Most multi-lingual people would agree that the pronunciation of English words is not obvious like it is in other languages. In English, pronunciation does not always follow the spelling. Linguists say the underlying reason is that English has 1,100 different ways to spell its 44 separate sounds.
Moreover, the same word can be pronounced differently in different locales.
Alexa knows how to spell all English words though. She also has localized versions of herself and that is the inspiration behind the skill. Users can just give the spelling of a word and learn how it is pronounced in their local accent.
What it does
Pronunciations is a skill that takes a spelling from the user (eg, D. O. G) and pronounces it. The skill pronounces the word at the regular pace and also at a slower pace to help users get the pronunciation. Users can also get Alexa to repeat the pronunciation multiple times until they get a hang of it.
The skill also detects misspells (or mis-recognition by ASR) and offers spell suggestions to the users. When spell suggestions are offered, users have the option to get Alexa to spell each of the suggested words.
Coming to APL, the skill heavily uses APL visuals to provide an interactive experience packed with information. We offer buttons to -
- Let the users pronounce a word at different paces.
- Let users open the dictionary page for a given word in their default browser.
- Open a dictionary app for the given word when the user is on an Android or iOS mobile device.
- Start over and request a different word.
The skill is also integrated with Alexa's motion sensing APIs and APL-A sound effects to provide an immersive experience.
How I built it
I knew Alexa SSML (to pronounce the word slowly and in different voices) and APL (to provide an immersive experience) are going to be critical to build this skill. I spent quite some time learning these technologies and going through the sample code provided in Alexa cook book samples.
I experimented in the 'APL Authoring Tool' extensively to make sure I get a handle of all the visuals and touch interactions that I need for my skill. Once I got a hang of APL, I used the Alexa skill simulator to experiment with SSML variations and sound effects.

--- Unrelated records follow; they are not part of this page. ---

Calculated properties

formula; symmetry; system; method; remark; result
MgBe2Se3; Cmc21; temperature: 300; hybrid DFT (HSE06); -; "BTE-predicted c-direction phonon thermal conductivity κ_ph at room temperature in HSE06 20.76 W/m-K; κ_L enhancement of the isotopically pure crystal over natural abundance at room temperature in HSE06 12.4 %"
HfTi4Bi4; I4/m; -; DFT (r2SCAN); -; "maximum atomic magnetic moment μ_max 0.88 μB; saturation magnetisation μ_0M_s 0.24 T; magnitude of the spin polarization at the Fermi level 38 %; energy change from FM to the most stable non-FM ordering 7 meV per magnetic atom"
(10-14)-oriented CaZnO2 surface; R-3m; -; DFT (r2SCAN); -; surface energy 0.64 J/m²
ordered In0.5Ga0.5N; P3m1; -; Boltzmann equation in r²SCAN; -; "fractional contribution of intermode tunnelling to κ_ph at room temperature from the phonon Boltzmann equation in r2SCAN 0.00 %; ratio of κ_L in the most conductive direction to that in the least conductive at room temperature (Boltzmann transport, r²SCAN) 1.28; 300 K lattice thermal conductivity (LTC) in the lowest-κ direction from r2SCAN Boltzmann transport calculations 64.77 W/m-K; r2SCAN Boltzmann-equation mean phonon linewidth relative to frequency at room temperature 0.40 %; direction-averaged lattice contribution to the thermal conductivity at room temperature from Boltzmann transport theory at the r2SCAN level 77.02 W/m-K; mean phonon thermal conductivity κ_ph at room temperature and 20 nm grain size calculated with the r2SCAN functional 11.2 W/m-K"
V2WCr; F-43m; -; DFT (r2SCAN); -; K_0 244 GPa
NaNb3Te4O16; P21/m; -; TASK; -; calculated min. direct gap minus E_g (TASK mGGA) 0.02 eV
K2CuTaSe4; Fddd; -; r²SCAN+rVV10; -; static dielectric constant ε_0 7.7
KTmS2; R-3m; -; the Hubbard-I limit (on PBEsol, with multiplets scaled to measurement); -; "valency of the f-element ion within the Hubbard-I approximation 3; energy cost of promoting an electron from the occupied bands into the f states within Hubbard-I 3.6 eV"
CaAl2Ge2; P-3m1; -; DFT-PBEsol; -; "volumetric mass density 3.76 g/cm³; decomposition energy (negative if stable) -87 meV per atom; DOS at E_F 0.13 per eV per atom"
ordered AgIn0.5Ga0.5O2; C2/m; -; hybrid DFT (HSE06); -; calculated energy band gap 1.75 eV
TaZn2Al; P4/mmm; -; r²SCAN, intrinsic part, bands filled at 300 K; -; "r2SCAN spin Hall conductivity with spin polarization parallel to the spin current 54 ħ/e S/cm; intrinsic spin Hall conductivity calculated with r²SCAN -299 ħ/e S/cm"
Ba4Nb3O10; I4/mmm; -; DFT (r2SCAN); -; "square root of the Fermi-surface average of v_F² 5.05 10⁵ m/s; a-axis plasma frequency 4.05 eV; plasma energy along the b direction 4.05 eV; plasma energy along the c direction 1.50 eV"
Sc4Ga3Ge; Imm2; -; r²SCAN with the coupling to phonons; -; r2SCAN Sommerfeld coefficient 22.08 mJ/(mol K²)
takedaite (Ca3(BO3)2); -; -; r²SCANh; -; calculated energy band gap 6.56 eV
MnCoAl2; I4/mmm; -; DFT (r2SCAN); -; formation energy -0.35 eV per atom
Ba3CaGa3; P63/mmc; -; DFT (r2SCAN); -; calculated energy band gap 0.00 eV
Mn3Ga2Al; P4/mmm; -; DFT (r2SCAN); -; "maximum atomic magnetic moment μ_max 3.43 μB; saturation magnetisation μ_0M_s 0.00 T; magnitude of the spin polarization at the Fermi level 0.00 %; energy change from FM to the most stable non-FM ordering -63 meV per magnetic atom"
Bi2OSe2; P4/nmm; temperature: 300, mass of: Se, mass: 32.1; Boltzmann equation in r²SCAN+rVV10, with Se's mass set to 32.1; -; "average lattice thermal conductivity at room temperature (BTE, r2SCAN) with the atomic mass of one element changed 2.14 W/m-K; largest eigenvalue of κ_lat (r2SCAN, phonon BTE, T = 300 K, one element's mass altered) 2.96 W/m-K; isotopically pure average lattice thermal conductivity at room temperature (r2SCAN, BTE, one element's mass changed) 2.14 W/m-K; mean phonon Γ/ω at room temperature (r2SCAN BTE, atomic mass of one species altered) 6.30 %; wave-like tunneling fraction of the lattice thermal conductivity at room temperature from the Boltzmann transport equation in r2SCAN with the mass of one element altered 10.00 %; Γ_4ph/Γ_total of heat-carrying phonons at room temperature (r2SCAN, BTE, mass of one element changed) 14.0 %"
MnHfCl6; P-31c; temperature: 300; Boltzmann equation in PET-OMat, on a structure that the potential relaxed and DFT didn't; without scattering by spins; "average lattice thermal conductivity at room temperature from the Boltzmann transport equation with a machine-learned potential 1.33 W/m-K; highest principal lattice thermal conductivity at room temperature from the Peierls–Boltzmann equation with a machine-learned force field 1.89 W/m-K; average lattice thermal conductivity without isotope scattering at room temperature from the Boltzmann transport equation with a machine-learned interatomic potential 1.34 W/m-K"
(101)-oriented SiTeS surface; C2/m; -; DFT (r2SCAN); -; surface energy 0.02 J/m²
HfCrB4; P6/mmm; -; DFT (r2SCAN); -; average volume per atom 8.9 Å3/atom
wurtzite BeO; P63mc; -; Kwant, on bands from HSE06 with spin-orbit coupling; or more; zero-bias tunneling resistance 5 log₁₀ of Ω cm²
Cd3BeTe4; P-43m; -; Boltzmann equation in r²SCAN; -; "fractional contribution of intermode tunnelling to κ_ph at room temperature from the phonon Boltzmann equation in r2SCAN 1.99 %; ratio of κ_L in the most conductive direction to that in the least conductive at room temperature (Boltzmann transport, r²SCAN) 1.00; lowest directional κ_L at room temperature (r2SCAN) 4.71 W/m-K; r2SCAN Boltzmann-equation mean phonon linewidth relative to frequency at room temperature 1.20 %; direction-averaged lattice contribution to the thermal conductivity at room temperature from Boltzmann transport theory at the r2SCAN level 4.71 W/m-K"
SrGeO3; Pm-3m; (210) surface; DFT (r2SCAN); -; surface energy 1.11 J/m²
LiTaTeO6; R3; -; r²SCAN, quasi-harmonic to first order; -; α_c (300 K, r²SCAN) 0.7 10⁻⁶/K
ordered Zr0.25Ti0.75SnO3; I4mm; -; hybrid DFT (HSE06); -; formation energy -2.35 eV per atom
Rb2SnO2; P-1; -; HSE06 with spin-orbit coupling; -; "n-region electron density-of-states mass m_de 0.89 m0; calculated E_g^dir − E_g 0.00 eV"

I then started building the actual skill and given my familiarity with the technologies at this point, I was able to easily build the core functionality of the skill.
Accomplishments that I'm proud of
Launch dictionary pages After pronouncing the word, I offer the user the option to launch a dictionary web page (on APL devices) and dictionary app (on mobile devices) for the requested word. I think it adds great value to the user to learn more about the word.
Slow enunciations I leverage APL-A and Alexa SSML to pronounce the word slowly to help the user learn the pronunciations.
Motion Sensing APIs I integrated with the motion sensing APIs which was fun and a good learning experience on how the motion APIs work.
What's next for Pronunciations
After pronouncing a word, add support to provide definitions and usages of the word.
Currently, the skill session ends after pronouncing the word the user asked for. Instead, give the user an option to request pronunciation for another word.
When a misspelling is detected, send an email to the user with their misspelled input and the list of spell suggestions offered by Alexa.